» **EXCERPTED PASSAGE**
I am training a hierarchical agent with one HIGH_LEVEL
policy and multiple LOW_LEVEL_*
policies. Initially, I intend to train only HIGH_LEVEL
policy while executing low-level control based on a predefined logic. Later, I want to train LOW_LEVEL_*
policies using the previously trained HIGH_LEVEL
policy. This method is known as training in hindsight. It can be useful for training hierarchical agents for complex tasks. So my question is, is it possible to train only the HIGH_LEVEL
policy first and then train the LOW_LEVEL_*
policies by restoring the trained HIGH_LEVEL
policy? If yes, What is the correct way to train LOW_LEVEL_*
policies using the trained HIGH_LEVEL
policy?
Here is an example code that I tried to train the hierarchical policies in hindsight.
To train the HIGH_LEVEL
policy,
algo_hl = a2c.A2CConfig().
.... # other configurations
.multi_agent(
policies=[HIGH_LEVEL, LOW_LEVEL-A0, LOW_LEVEL-A1, LOW_LEVEL-B0, LOW_LEVEL-B1, LOW_LEVEL-C0, LOW_LEVEL-C1],
policies_to_train=[HIGH_LEVEL],
policy_mapping_fn=get_mapping(),
)
algo_hl.train()
Next, to train LOW_LEVEL_*
policies,
algo_ll = Algorithm.from_checkpoint(
checkpoint=checkpoint,
policies_to_train=[LOW_LEVEL-A0, LOW_LEVEL-A1, LOW_LEVEL-B0, LOW_LEVEL-B1, LOW_LEVEL-C0, LOW_LEVEL-C1],
)
algo_ll.train()
The algo_ll.train()
is retraining the HIGH_LEVEL
policy itself!

» **WHAT THIS TASK INVOLVES**
In the forum post on training a hierarchical agent, what name is given to the method of training the HIGH_LEVEL policy first and the LOW_LEVEL_* policies later?

» **DATA BLOCK**
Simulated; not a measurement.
{"formula": "La4Cu4O4SeS3", "space_group": "P4mm", "property": "phonon spectrum", "method": {"name": "harmonic phonons by finite displacements in r²SCAN", "program": "The DFT code for the forces and phonopy 4.13 for the interpolation, with our own scripts for the force constants and sums", "known_error": "In our tests of r²SCAN on insulators without moments, the highest optical frequency at Γ, without any longitudinal shift, was typically 1.3% from the measured one (91 crystals) and the entropy at 298 K 1.2% (62), with nine in ten within about 6 and 4%, but one soft polar mode was 30% too low."}, "notes": ["The force constants are from frozen waves at 6 distinct wavevectors, on a superlattice that is at least 11 Å across.", "The LO–TO splitting is from Born charges and ε∞ found by perturbation theory with r²SCAN.", "The optical frequencies at Γ are without the shift of the longitudinal modes.", "The sums over the modes are given whether or not the crystal survives to each temperature, and leave out anharmonicity and thermal expansion.", "An instability between the calculated wavevectors could be missed, as could a weak one to a uniform strain.", "The Debye temperature is that of a Debye spectrum with the same mean frequency, and can lie far from the usual one, which rests on the sound waves.", "The dispersion's lines are in the reciprocal axes of the conventional cell, and run from Γ up to the wave that doubles the primitive cell. A point with * is interpolated, which is least sure for the lowest branches, and can make a real mode imaginary. At ζ = 0 the longitudinal modes have their shift for that direction.", "The remaining notes are on the crystal's structure and ground state.", "r²SCAN binds monovalent Cu in oxides too weakly against divalent Cu and the metal, by about 0.1 eV for each Cu atom in our test against measurement. So it makes Cu₂O unstable against CuO and Cu, though the real one is stable.", "r²SCAN puts Cu's and Ag's filled d levels too high, so such a compound's gap is typically 0.6 to 1.1 eV too narrow, and can close."], "values": {"has_imaginary_modes": false, "highest_frequency_cm-1": 555, "optical_frequencies_at_gamma_cm-1": [62, 62, 74, 74, 76, 76, 76, 77, 84, 91, 93, 99, 117, 117, 120, 120, 129, 129, 129, 132, 144, 190, 190, 196, 207, 207, 211, 220, 220, 243, 258, 258, 272, 283, 283, 297, 297, 305, 311, 311, 452, 452, 462, 542, 542], "highest_longitudinal_frequency_at_gamma_cm-1": 555, "frequencies_at_zone_boundary_cm-1": {"Z": [37, 37, 48, 48, 70, 75, 75, 76, 77, 77, 77, 77, 87, 92, 94, 116, 116, 121, 121, 129, 129, 129, 130, 161, 191, 191, 199, 206, 206, 222, 222, 237, 243, 257, 257, 271, 283, 283, 297, 297, 304, 311, 311, 452, 452, 541, 541, 555], "M": [44, 56, 56, 64, 74, 79, 79, 79, 82, 88, 88, 92, 99, 99, 100, 103, 104, 104, 104, 108, 144, 144, 148, 180, 187, 187, 189, 192, 203, 203, 207, 220, 247, 253, 253, 274, 338, 338, 339, 339, 387, 387, 387, 388, 475, 475, 475, 479], "A": [44, 56, 56, 67, 75, 77, 77, 80, 80, 89, 89, 96, 96, 96, 98, 99, 99, 99, 103, 104, 145, 145, 146, 180, 190, 190, 192, 195, 198, 198, 207, 212, 246, 255, 255, 278, 338, 338, 339, 340, 387, 387, 387, 388, 476, 476, 476, 479], "R": [51, 64, 65, 69, 69, 73, 74, 82, 82, 83, 84, 85, 86, 90, 95, 98, 117, 117, 137, 139, 144, 147, 153, 166, 166, 192, 193, 200, 200, 206, 222, 229, 241, 251, 257, 268, 289, 294, 306, 310, 374, 375, 384, 385, 487, 487, 511, 512], "X": [61, 65, 67, 67, 69, 70, 80, 80, 81, 82, 84, 86, 89, 90, 91, 98, 115, 115, 135, 137, 142, 148, 153, 166, 167, 190, 192, 195, 208, 209, 222, 229, 242, 254, 254, 267, 289, 294, 306, 310, 371, 371, 384, 385, 493, 494, 510, 512]}, "dispersion_cm-1": {"(ζ, 0, 0)": {"ζ = 0": [0, 0, 0, 62, 64, 74, 74, 76, 76, 76, 77, 84, 91, 93, 99, 117, 117, 120, 121, 129, 129, 132, 144, 151, 190, 196, 204, 207, 207, 211, 220, 220, 243, 258, 258, 272, 283, 283, 297, 297, 305, 311, 420, 452, 452, 462, 542, 542], "ζ = 1/4*": [36, 43, 55, 66, 69, 74, 75, 77, 79, 79, 82, 88, 91, 91, 92, 103, 111, 127, 129, 131, 135, 138, 145, 154, 192, 193, 195, 202, 207, 209, 221, 222, 244, 255, 256, 269, 285, 299, 301, 311, 319, 323, 420, 435, 446, 484, 529, 533], "ζ = 1/2": [61, 65, 67, 67, 69, 70, 80, 80, 81, 82, 84, 86, 89, 90, 91, 98, 115, 115, 135, 137, 142, 148, 153, 166, 167, 190, 192, 195, 208, 209, 222, 229, 242, 254, 254, 267, 289, 294, 306, 310, 371, 371, 384, 385, 493, 494, 510, 512]}, "(ζ, ζ, 0)": {"ζ = 0": [0, 0, 0, 62, 64, 74, 74, 76, 76, 76, 77, 84, 91, 93, 99, 117, 117, 120, 121, 129, 129, 132, 144, 151, 190, 196, 204, 207, 207, 211, 220, 220, 243, 258, 258, 272, 283, 283, 297, 297, 305, 311, 420, 452, 452, 462, 542, 542], "ζ = 1/4*": [43, 53, 62, 63, 69, 75, 78, 78, 82, 83, 87, 89, 89, 94, 95, 105, 106, 112, 123, 123, 137, 146, 151, 160, 190, 190, 196, 197, 204, 206, 213, 235, 236, 251, 257, 270, 307, 320, 321, 324, 325, 334, 397, 435, 447, 482, 519, 520], "ζ = 1/2": [44, 56, 56, 64, 74, 79, 79, 79, 82, 88, 88, 92, 99, 99, 100, 103, 104, 104, 104, 108, 144, 144, 148, 180, 187, 187, 189, 192, 203, 203, 207, 220, 247, 253, 253, 274, 338, 338, 339, 339, 387, 387, 387, 388, 475, 475, 475, 479]}, "(0, 0, ζ)": {"ζ = 0": [0, 0, 0, 62, 62, 74, 74, 76, 76, 76, 77, 84, 91, 93, 106, 117, 117, 120, 120, 129, 129, 129, 132, 164, 190, 190, 200, 207, 207, 220, 220, 231, 243, 258, 258, 272, 283, 283, 297, 297, 305, 311, 311, 452, 452, 541, 542, 555], "ζ = 1/4*": [23, 23, 40, 57, 57, 75, 75, 76, 77, 77, 77, 85, 92, 94, 99, 116, 116, 121, 121, 129, 129, 129, 131, 163, 190, 190, 200, 206, 206, 221, 221, 234, 243, 257, 257, 272, 283, 283, 297, 297, 304, 311, 311, 452, 452, 541, 541, 555], "ζ = 1/2": [37, 37, 48, 48, 70, 75, 75, 76, 77, 77, 77, 77, 87, 92, 94, 116, 116, 121, 121, 129, 129, 129, 130, 161, 191, 191, 199, 206, 206, 222, 222, 237, 243, 257, 257, 271, 283, 283, 297, 297, 304, 311, 311, 452, 452, 541, 541, 555]}}, "density_of_states": {"bin_width_cm-1": 40, "percent_of_modes": [1, 16, 21, 11, 10, 8, 8, 7, 5, 3, 2, 2, 4, 2]}, "mean_frequency_cm-1": 202, "mean_frequency_by_element_cm-1": {"La": 137, "Cu": 90, "O": 383, "Se": 138, "S": 216}, "debye_temperature_of_the_mean_frequency_K": 387, "widest_gap_cm-1": 8, "branch_groups": [{"branches": 35, "range_cm-1": [0, 259], "kinetic_energy_percent": {"Cu": 34, "La": 33, "S": 23}}, {"branches": 13, "range_cm-1": [267, 555], "kinetic_energy_percent": {"O": 88}}], "zero_point_energy_meV_per_atom": 37.5, "vibrational_free_energy_meV_per_atom": {"50 K": 37, "100 K": 33, "200 K": 14, "298 K": -15, "600 K": -144, "1000 K": -374}, "vibrational_entropy_J_per_K_mol_atoms": {"50 K": 4.0, "100 K": 11.5, "200 K": 23.7, "298 K": 32.3, "600 K": 48.8, "1000 K": 61.3}, "isochoric_heat_capacity_J_per_K_mol_atoms": {"50 K": 7.5, "100 K": 14.3, "200 K": 20.4, "298 K": 22.5, "600 K": 24.3, "1000 K": 24.7}, "isochoric_specific_heat_at_298_K_J_per_g_K": 0.344, "mean_on_site_force_constant_N_per_m": {"La": 188, "Cu": 36, "O": 147, "Se": 98, "S": 94}, "rms_displacement_along_one_axis_at_298_K_Å": {"La": 0.074, "Cu": 0.141, "O": 0.083, "Se": 0.092, "S": 0.096}, "rms_displacement_along_one_axis_at_0_K_Å": {"La": 0.033, "Cu": 0.058, "O": 0.056, "Se": 0.043, "S": 0.053}, "rms_displacement_by_axis_at_298_K_Å": {"La": {"c": 0.079, "perpendicular to c": 0.072}, "Cu": {"c": 0.133, "perpendicular to c": 0.144}, "O": {"c": 0.095, "perpendicular to c": 0.077}, "Se": {"c": 0.096, "perpendicular to c": 0.089}, "S": {"c": 0.095, "perpendicular to c": 0.097}}}, "structure": {"cell": {"a": 5.662, "c": 8.597}, "sites": [["La", "1a", 0, 0, -0.0023], ["La", "1b", 0.5, 0.5, 0], ["La", "2c", 0.5, 0, 0.2916], ["Cu", "4d", 0.263, 0.263, 0.6541], ["O", "4d", 0.2499, 0.2499, 0.1451], ["Se", "1a", 0, 0, 0.4892], ["S", "1b", 0.5, 0.5, 0.4838], ["S", "2c", 0.5, 0, 0.8068]], "relaxed_in": "r²SCAN", "starting_structure": "a calculated one from the Materials Project"}, "ground_state": {"method": "r²SCAN", "program": "dft", "energy_above_hull_meV_per_atom": 1, "magnetic_order": "none"}, "notes_on_the_results": {"notes": ["The zone's boundary is listed only where a wave doubles the cell. The softest mode there has 83% of its kinetic energy on La, and moves the atoms mostly perpendicular to c."]}, "run_times": {"this_property": ["r²SCAN single point (16 atoms, 128 k-points): 40 s on 4 vCPUs (AMD EPYC).", "r²SCAN single point, 76 runs: from 18 s (16 atoms, 128 k-points) to 58 s (32 atoms, 64 k-points) on 16 vCPUs (AMD EPYC), summing to 50 min.", "r²SCAN DFPT permittivity and Born charges with their ground state (16 atoms, 64 k-points, further k-points of its own for the field's response): 30 s on 16 vCPUs (AMD EPYC).", "phonopy, phonon spectrum and thermal properties from given force constants (16 atoms): 4 s on 4 vCPUs (Intel Xeon).", "phonopy, phonon density of states from given force constants (16 atoms): 2 s on 4 vCPUs (Intel Xeon).", "phonopy, phonon dispersion from given force constants (16 atoms): 1 s on 4 vCPUs (Intel Xeon).", "Together these used 13 vCPU-hours."]}}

» **WRITTEN REPLY**
Training in hindsight.